According to Drayton, CMIC was working with one well-qualified buyer, but the company withdrew their bid on Monday, concluding it could not complete the transaction by the January 28 deadline.
As part of Chapter 7 bankruptcy, the court appointed trustee will now take charge of liquidating CMIC’s assets and distributing the proceeds among the company’s debtors.
Drayton also announced that CMIC’s parent company Arena Group, Inc., which is not part of the bankruptcy filing, will keep all client Web sites up and running and continue to provide technical support, allowing the clubs and teams to continue to function normally while the trustee works to find a buyer.
“At least we can keep supporting the clubs for the time being and minimize their pain, including helping clients process credit card charge-backs,” Drayton added.

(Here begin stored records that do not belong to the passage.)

Calculated properties

formula  symmetry  functional  calculated smallest direct gap [eV]
cubic perovskite BiAlO₃  -  HSE06  2.994
In4TeSe2S  P3m1  PBE0@PBE  1.574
Calculated properties

crystal & case & method & remark & base-10 logarithm of the per-site reverse rate constant in s⁻¹ at 300 °C and unit coverages \\
\hline
dissociation of adsorbed AlH(CH$_3$)$_2$I into adsorbed AlH(CH$_3$)$_2$ and an adsorbed I atom on Al-terminated γ-TiAl(110) & - & harmonic transition-state theory on r2SCAN+rVV10//rev-vdW-DF2 & the same calculation in rev-vdW-DF2 missed its lab check on barriers; only an estimate, as no saddle converged; the slab's lower magnetic state isn't used & 9.5 \\
Mo(HF)(NH)* → Mo(NH)* + HF* on the Mo/N-terminated β-Mo$_2$N(001) surface & - & harmonic transition-state theory on rev-vdW-DF2 & this method missed its lab check on barriers; the program warned about an electronic state & 11.0 \\
surface reaction Al(CH$_3$)$_2$Cl$_2$* + TaCl$_4$* ⟶ Ta(CH$_3$)Cl$_4$* + Al(CH$_3$)Cl$_2$* on the Al-terminated Al$_3$Ta(110) slab & - & harmonic transition-state theory on r2SCAN+rVV10//rev-vdW-DF2 & the same calculation in rev-vdW-DF2 missed its lab check on barriers; the saddle is only one stage's, and another may be higher; DFT didn't follow the whole path; further bonds break past the saddle & -7.3 \\
decomposition of chemisorbed OH into hydrogen and oxygen adatoms on Rh(111) pre-covered with 9.9 oxygen atoms per nm² & in-plane cell area 1.01 nm² & harmonic transition-state theory on r2SCAN+rVV10//rev-vdW-DF2 & the same calculation in rev-vdW-DF2 missed its lab check on clean surfaces' barriers; the layer rearranges into a higher form than its reference, and a lower one may exist; the search may have missed a lower arrangement of the layer; the products may have a lower form, or attract; the slab's lower magnetic state isn't used & 8.0 \\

Formula & Symmetry & System & Theory & Remark & Result \\
\hline
Sr$_6$PtC$_2$N$_7$ & P2$_1$2$_1$2 & (1 1 0) facet, terminated by 2 Sr, with N, C, Sr, N, 2 N, N, Sr, C, N, 2 Sr, Sr, N, Sr, N and 2 N beneath and, on the other side, Sr-terminated, with N, Sr, N and N beneath & DFT-r2SCAN & - & averaged surface energy E$_{surf}$ 0.76 J/m^2; isotropic part of the mean tensile surface stress 0.3 N/m \\
SnHg$_2$SiP$_4$ & I$\bar{4}$ & (1 0 1) facet, terminated by a half layer of P, with Hg, P and Sn beneath and, on the other side, terminated by a half layer of P, with Hg beneath & DFT-r2SCAN & - & averaged surface energy E$_{surf}$ 0.65 J/m^2; isotropic part of the mean tensile surface stress 0.9 N/m \\
MnP-type ruthenium monoarsenide & - & (1 0 0) facet, terminated by 2 Ru, with As beneath and, on the other side, As-terminated, with As beneath & DFT-r2SCAN & - & averaged surface energy E$_{surf}$ 2.05 J/m^2; isotropic part of the mean tensile surface stress 2.0 N/m \\
Ni7Si8 & P2/m & (001) surface, ending in Si over 2 Ni and, on the other side, ending in Si over Ni, Ni, Si, Si and Ni & DFT-r2SCAN & - & averaged surface energy E$_{surf}$ 1.62 J/m^2; isotropic part of the mean tensile surface stress -0.6 N/m \\
Rh$_2$ScGe & I4/mmm & (0 0 1) facet, terminated by 2 Rh, with ScGe beneath and, on the other side, ScGe-terminated, with 2 Rh beneath & DFT-r2SCAN & - & averaged surface energy E$_{surf}$ 1.87 J/m^2; isotropic part of the mean tensile surface stress 1.3 N/m \\
Sn$_4$MnTe$_5$ & I4 & (1 0 0) facet, Sn-terminated, with Te beneath and, on the other side, SnTe-terminated, with MnTe beneath & r²SCAN+rVV10 & - & averaged surface energy E$_{surf}$ 0.39 J/m^2; isotropic part of the mean tensile surface stress -0.2 N/m \\
NbTi$_2$Si$_6$ & C222 & (1 1 0) facet, Ti-terminated, with 2 Si beneath and, on the other side, terminated by 2 Si, with Si beneath & DFT-r2SCAN & - & averaged surface energy E$_{surf}$ 2.08 J/m^2; isotropic part of the mean tensile surface stress 0.5 N/m \\
SnNi$_4$La & Cmmm & (0 1 0) facet, Ni-terminated, with 2 Ni beneath and, on the other side, LaSn-terminated, with Ni beneath & DFT-r2SCAN & - & averaged surface energy E$_{surf}$ 1.34 J/m^2; isotropic part of the mean tensile surface stress 1.5 N/m \\
In$_4$Cu$_2$Ba$_{14}$N$_7$ & P2/m & (0 1 2) facet, BaCuN$_2$-terminated, with Ba beneath and, on the other side, Ba-terminated, with Ba, Ba and BaN beneath & r²SCAN+rVV10 & - & averaged surface energy E$_{surf}$ 0.47 J/m^2; isotropic part of the mean tensile surface stress 0.7 N/m \\
Al$_2$MnSe$_2$S$_2$ & C2 & (1 2 $\bar{1}$) facet, Al2MnSe2S2-terminated, with Al2MnSe2S2 beneath & DFT-r2SCAN & - & averaged surface energy E$_{surf}$ 0.68 J/m^2; occupied surface-state energy relative to the VBM 0.83 eV; energy separation of unfilled surface states below the conduction-band bottom 0.46 eV; isotropic part of the mean tensile surface stress 0.1 N/m \\
NbTi$_7$N$_8$ & Fm$\bar{3}$m & (1 1 1) facet, terminated by a half layer of Ti, with 4 N beneath & DFT-r2SCAN & - & averaged surface energy E$_{surf}$ 3.13 J/m^2; isotropic part of the mean tensile surface stress -0.4 N/m \\
CuPtNiHf & I$\bar{4}$m2 & (1 0 1) facet, Cu-terminated, with Pt beneath and, on the other side, Ni-terminated, with Hf beneath & DFT-r2SCAN & - & averaged surface energy E$_{surf}$ 2.36 J/m^2; isotropic part of the mean tensile surface stress 0.8 N/m \\
Y6In2O & Fm-3m & (111) surface, ending in O over Y3In and, on the other side, ending in Y3In over Y3In & DFT-r2SCAN & - & averaged surface energy E$_{surf}$ 0.89 J/m^2; isotropic part of the mean tensile surface stress 0.2 N/m \\
wurtz-kesterite ZnAg$_2$SiS$_4$ & - & (0 1 1) facet, terminated by a half layer of Ag, with S beneath and, on the other side, terminated by a half layer of Ag, with Ag and S beneath & DFT-r2SCAN & - & averaged surface energy E$_{surf}$ 0.33 J/m^2; isotropic part of the mean tensile surface stress 0.1 N/m \\
Ni$_8$Ge & I4/mmm & (1 1 0) facet, terminated by 3 Ni, with 3 Ni beneath and, on the other side, Ni$_2$Ge-terminated, with 3 Ni beneath & DFT-r2SCAN & - & averaged surface energy E$_{surf}$ 2.18 J/m^2; isotropic part of the mean tensile surface stress 2.7 N/m \\
Sr4Mn3Ge3O15 & P63/m & (10-10) surface, ending in O over Sr, O and SrO2 and, on the other side, ending in 2 O over 2 Mn & DFT-r2SCAN & - & averaged surface energy E$_{surf}$ 0.90 J/m^2; isotropic part of the mean tensile surface stress 0.8 N/m \\
GaFe$_6$Mn & P$\bar{6}$m2 & (0001) facet, Fe$_3$Ga-terminated, with MnFe$_3$ beneath and, on the other side, MnFe$_3$-terminated, with Fe$_3$Ga beneath & DFT-r2SCAN & - & averaged surface energy E$_{surf}$ 1.97 J/m^2; isotropic part of the mean tensile surface stress 1.9 N/m \\
Ni$_4$Ti$_3$P$_4$ & Pm & (0 0 1) facet, terminated by a half layer of P, with Ni, Ni, P and Ti beneath and, on the other side, terminated by a half layer of P, with Ti beneath & DFT-r2SCAN & - & averaged surface energy E$_{surf}$ 1.92 J/m^2; isotropic part of the mean tensile surface stress 0.6 N/m \\
SrBa$_2$As$_4$ & Fdd2 & (1 0 1) facet, terminated by 2 As, with Sr beneath and, on the other side, As-terminated, with As and 2 Ba beneath & r²SCAN+rVV10 & - & averaged surface energy E$_{surf}$ 0.72 J/m^2; isotropic part of the mean tensile surface stress 0.6 N/m \\
V$_4$GeC$_2$As & P$\bar{6}$m2 & (10$\bar{1}$1) facet, V-terminated, with C beneath and, on the other side, As-terminated, with V and C beneath & DFT-r2SCAN & - & averaged surface energy E$_{surf}$ 1.94 J/m^2; isotropic part of the mean tensile surface stress 3.1 N/m \\
InHg$_2$CuSe$_4$ & Cm & (1 0 0) facet, terminated by 2 Hg, with Se beneath and, on the other side, terminated by 2 Se, with Cu beneath & r²SCAN+rVV10 & - & averaged surface energy E$_{surf}$ 0.55 J/m^2; isotropic part of the mean tensile surface stress 0.8 N/m \\
Nb3B4 & Immm & (011) surface, ending in half a plane of Nb over B and, on the other side, ending in half a plane of Nb over Nb and Nb & DFT-r2SCAN & - & averaged surface energy E$_{surf}$ 3.75 J/m^2; isotropic part of the mean tensile surface stress 2.8 N/m \\
Ni$_3$Te$_2$Se$_4$ & C2/m & (0 0 1) facet, Se-terminated, with Te beneath and, on the other side, Ni-terminated, with Se beneath & DFT-r2SCAN & - & averaged surface energy E$_{surf}$ 0.31 J/m^2; isotropic part of the mean tensile surface stress 1.3 N/m \\
CaCu5-type Ni$_5$Y & - & (10$\bar{1}$1) facet, terminated by a half layer of Ni, with Ni and Ni beneath and, on the other side, terminated by a half layer of Ni, with YNi$_2$ beneath & DFT-r2SCAN & - & averaged surface energy E$_{surf}$ 2.18 J/m^2; isotropic part of the mean tensile surface stress 1.5 N/m \\
Al$_{12}$AuY$_4$ & Im$\bar{3}$m & (1 0 0) facet, terminated by a half layer of Al, with Y$_4$Al$_2$ beneath and, on the other side, terminated by a half layer of Al, with AuAl$_8$ beneath & DFT-r2SCAN & - & averaged surface energy E$_{surf}$ 1.31 J/m^2; isotropic part of the mean tensile surface stress 2.0 N/m \\
Ni$_2$BaS$_4$ & P2$_1$/m & (0 0 1) facet, S-terminated, with 2 S beneath and, on the other side, BaS-terminated, with BaS beneath & DFT-r2SCAN & - & averaged surface energy E$_{surf}$ 0.54 J/m^2; energy separation of unfilled surface states below the conduction-band bottom 0.33 eV; isotropic part of the mean tensile surface stress 1.3 N/m \\
TaTi$_5$C$_4$ & C2/m & (0 0 1) facet, Ti-terminated, with C beneath and, on the other side, Ti-terminated, with Ti and C beneath & DFT-r2SCAN & - & averaged surface energy E$_{surf}$ 2.45 J/m^2; isotropic part of the mean tensile surface stress 0.2 N/m \\
Al$_2$YSi$_2$ & P$\bar{3}$m1 & (10$\bar{1}$0) facet, Y-terminated, with AlSi beneath and, on the other side, AlSi-terminated, with AlSi beneath & DFT-r2SCAN & - & averaged surface energy E$_{surf}$ 1.15 J/m^2; isotropic part of the mean tensile surface stress 0.6 N/m \\
Pd$_5$SbAs & P4/mmm & (1 0 0) facet, Pd$_3$As-terminated, with Pd$_2$Sb beneath and, on the other side, Pd$_2$Sb-terminated, with Pd$_3$As beneath & DFT-r2SCAN & - & averaged surface energy E$_{surf}$ 1.04 J/m^2; isotropic part of the mean tensile surface stress 0.8 N/m \\
Cd2ZnS3 & Imm2 & (132) surface, ending in S over Cd2ZnS & DFT-r2SCAN & - & averaged surface energy E$_{surf}$ 0.48 J/m^2; isotropic part of the mean tensile surface stress 0.1 N/m \\
Sr6GaN5 & P63/mcm & (0001) surface, ending in half a plane of Sr over 2 N and, on the other side, ending in half a plane of Sr over GaN3 & DFT-r2SCAN & The ionisation energy lies outside the usual range, so it may be wrong & averaged surface energy E$_{surf}$ 1.06 J/m^2; isotropic part of the mean tensile surface stress 1.0 N/m \\
RuRhBaO$_6$ & P312 & (10$\bar{1}$0) facet, terminated by a half layer of BaO$_2$, with Ru beneath and, on the other side, terminated by a half layer of BaO$_2$, with Rh beneath & DFT-r2SCAN & - & averaged surface energy E$_{surf}$ 0.98 J/m^2; isotropic part of the mean tensile surface stress -0.2 N/m \\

Calculated properties

* the reaction Ru(dmbd)(CO)3* → Ru(CO)3* + dmbd* on Ru(0001) precovered with 0.6 dmbd per nm², 1.59 nm² cell, dmbd: 2,3-dimethylbutadiene: rev-vdW-DF2 (remark: this method missed its lab check on clean surfaces' barriers; DFT didn't follow the whole path) energy of the transition state relative to the gas-phase reactant -2.37 eV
DFT results

## CdB2O4 (space group Cccm)
r2SCAN results
average electron effective mass: 0.51 mₑ

## TiNbPb$_2$As$_2$ (space group #99)
PBEsol results
lowest zone-center optical phonon frequency (negative if imaginary): -41.81 cm⁻¹

## HfZrSbP (space group #187)
HISS results
density of states within about 0.2 eV of the Fermi energy: 0.184 states/eV per atom

## Bi$_2$S$_2$Se (space group #160)
LDA results
formation enthalpy: -0.4 eV/atom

r2SCAN+SOC predicts that the (111) surface of WMo [Fd-3m] (10.9 Å film) has a work function Φ of 4.2 eV. r2SCAN+rVV10 gives a (112̄0) slab of Sn₄Rh₃ [R3̄m, #166] (10.2 Å thin film) a work function Φ of 4.5 eV.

“This is an incredibly sad day for our Count Me In Corporation clients,” continued Drayton. “It was my intention to repay every penny we owed to our clients. Unfortunately this involuntary bankruptcy won’t help achieve that, but now it is out of my hands.”
In the company’s eight years of operation, CMIC collected about $175 million for its clients and remitted $170 million, or more than 97 percent.
According to Drayton, the company can account for every penny of the $5 million shortfall, noting the funds went to normal operating costs in incremental amounts such as improving technology and paying staff salaries over the past eight years.
Geez, it gave back 97 percent of the money it was sworn to reimburse. Is that not enough for you jackals?
The Nordic Skiing Association of Anchorage was one of the three organizations that forced Count Me In into bankruptcy. It’s owed $150,000. From the Anchorage Daily News:
“I don’t see this as a victory until everyone gets their money back,” skiing association executive director Dianne Moxness said.
Moxness said the association has not talked to Count Me In, although there have been written communications.
“They sent us an e-mail, later a letter, asking us to withdraw our petition” to force Chapter 7 bankruptcy, Moxness said. The association e-mailed back that Count Me in should “speak to our attorney,” she added.
“And they never contacted him.”
An 8-year-old company, CMI was set up to handle registrations and online credit card payments for sports and youth programs. The company took a percentage of the payments for handling the online bookkeeping and passed the bulk of the money along to the organizations, many of which are — like the ski club — nonprofits.
Up until this year, the system worked fine, said Moxness. But then Count Me In stopped sending checks even as it continued to collect payments.
It has been reported the company was diverting funds that should have gone back to its clients in order to help pay for a pricey new computer system, although it remains for an independent, court-appointed trustee to determine exactly where the money went.